Oftentimes in sports, the stats accurately show everything one would need to know about a contest. That was not the case for Penn men’s swimming over the weekend.

From Thursday to Saturday, the squad finished fourth at the Ivy League Championships, posting an overall team score of 1042.5 points.

Although the result fell short of the squad’s goal of matching last year’s mark, coach Mike Schnur took an extremely positive view of his team’s performance.

“I think we exceeded every expectation that I had,” he said. “We swam so fast at this meet.”

The result is, on paper, a step back from the team’s third-place finish at last year’s Ivy Championships. But all things considered, Schnur is entitled to feel good about what his squad accomplished.

And there are quite a few things to consider. First of all, there’s the improving nature of the Ivy League.

“The Ivy League is extraordinarily fast in men’s swimming right now,” Schnur said. “We’ve never had a meet like this.”

Additionally, the Quakers competed without standout freshman swimmer Alex Peterson, who is recovering from a jaw injury. Not to mention the fact that the Red and Blue didn’t field a single men’s diver.

In the face of this adversity, the Red and Blue actually gained ground relative to last year on the meet’s top two finishers — Princeton and Harvard.

“We really stepped up nicely. We were faster this year in every event than we were last year,” Schnur said. “Last year’s [Penn] team — we would kill them right now.”

Junior stars Chris Swanson and Eric Schultz stood out throughout the Championships for the Quakers.

Swanson took first place in all three distance free events — the 500-, 1000- and 1650-yard — in meet-record times. It is only the sixth time an Ivy League swimmer has completed such a sweep.
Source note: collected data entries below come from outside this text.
Crystal record: Ge2H6O2Se (Cmcm)

Ge2H6O2Se was built from C2H6O2S (Cmcm) by replacing C by Ge, then replacing S by Se.

VASP relaxed the cell in HSE06+D3, with PBE PAW potentials (H, O, Ge_d, Se), a 520 eV cutoff, Gaussian smearing of 0.02 eV, 25% exact exchange screened at 0.2 1/Å, and energies, forces and stresses corrected to twice the k-points along each axis by r2SCAN's change. A copy was also relaxed with r2SCAN+D3(BJ) (our DFT code) and r2SCAN+D3(BJ)-ATM (our DFT code).

Computing times, on virtual CPUs of a shared AMD EPYC server
Method | k-points | One run
HSE06+D3 (VASP) | 3×3×2 | not given
r2SCAN+D3(BJ) (our DFT code) | 4×4×3 | 42 s on 1 CPU
r2SCAN+D3(BJ)-ATM (our DFT code) | 4×4×3 | 26 s on 1 CPU
HLE17 (VASP) | 4×4×3 | not given
HSE03 (our DFT code) | 3×3×2 | 1.7 min on 1 CPU
HSE06+BSE (VASP) | 5×5×3 | not given
One run is the wall time to compute the 22-atom cell from scratch, at fixed geometry with those k-points, plus any analysis of its bands, orbitals and charges, which differs between methods. Semilocal runs correct the energies, forces and stresses of HSE06+D3 (VASP) and HSE03 (our DFT code) for a coarse k-mesh, and a single run's time leaves them out. The time of a method with +BSE in its name includes its semilocal bands and screening, but not the run whose gap it borrows.

A machine-learned potential finds that this structure, once disturbed, distorts and gains at least 113 meV per atom. HSE06+D3 (VASP): In tests on layered crystals, this functional mostly had a layer's own lattice within 1%, but put the layers 2 to 3% too far apart. The HSE06+D3 k-mesh is coarse, which can put its gap about 0.05 eV off.

Property | HSE06+D3 | r2SCAN+D3(BJ) | r2SCAN+D3(BJ)-ATM
Band gap (eV) | 3.84 | 2.94 | 2.94
Formation energy (eV/atom) | n/a | −0.002 | −0.001
Volume per atom (Å³) | 14.33 | 13.68 | 13.82
Harmonic-mean electron mass (m_e) | 0.864 | n/a | n/a
Mean electronic permittivity | n/a | n/a | 3.31
Highest TO phonon at Γ (cm⁻¹) | n/a | n/a | 2226

In HSE06+D3 the gap is nearly direct; the valence edge is mainly O p and Ge p. rVV10 in our DFT code disagrees on the harmonic-mean electron mass, giving 0.494 m_e. Excitons were added by the Bethe-Salpeter equation (HSE06+BSE, in VASP), on r2SCAN bands moved rigidly to the gap of HSE06+D3. In tests, such excitons' binding energies lay 10 to 90% above those of published calculations. The ions are held still. In a polar crystal their screening weakens the real binding, at times severalfold if it is well under 1 eV. The equation's k-mesh and limited bands can put its refractive index 5% off, or 10% near the absorption edge. HSE06's gap is often 1 to 3 eV too narrow in a wide-gap crystal, and about 1 eV in a thin film, which puts the excitons too low by as much, and an index up to 15% too high. In HSE06+BSE, the lowest direct exciton's binding energy is 1.13 eV, the lowest bright exciton's energy is 2.75 eV and the mean refractive index at 589 nm is 2.11. The binding energy counts from the smallest direct gap, and that exciton is bright.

“I don’t think you could get a more perfect weekend,” Schnur said. “He did everything but sell hot dogs between events ... He set himself up as one of the all-time great Ivy League swimmers.”

Meanwhile, Schultz took the top spot in the 200-yard freestyle championships in addition to finishing runner-up in both the 50- and 100-yard free. Both Schultz and Swanson were among the meets’ most prolific scorers.

With both stars returning for their senior campaigns next year and an emerging sophomore class rounding into form, Schnur has found a lot of reason to be optimistic for the future.

“Our younger guys really made great strides from last year,” Schnur said. “If we have the same time drops again next year that we did this year, we’ll be a tough team to beat.”

The meet marks the end of the season for the majority of the program, as those who did not make the Ivy squad finished up their seasons at the ECAC Championships.

However, Swanson has already automatically qualified for the NCAA Championships, where he will compete later in the month. It remains to be seen whether or not Schultz will join him at the meet.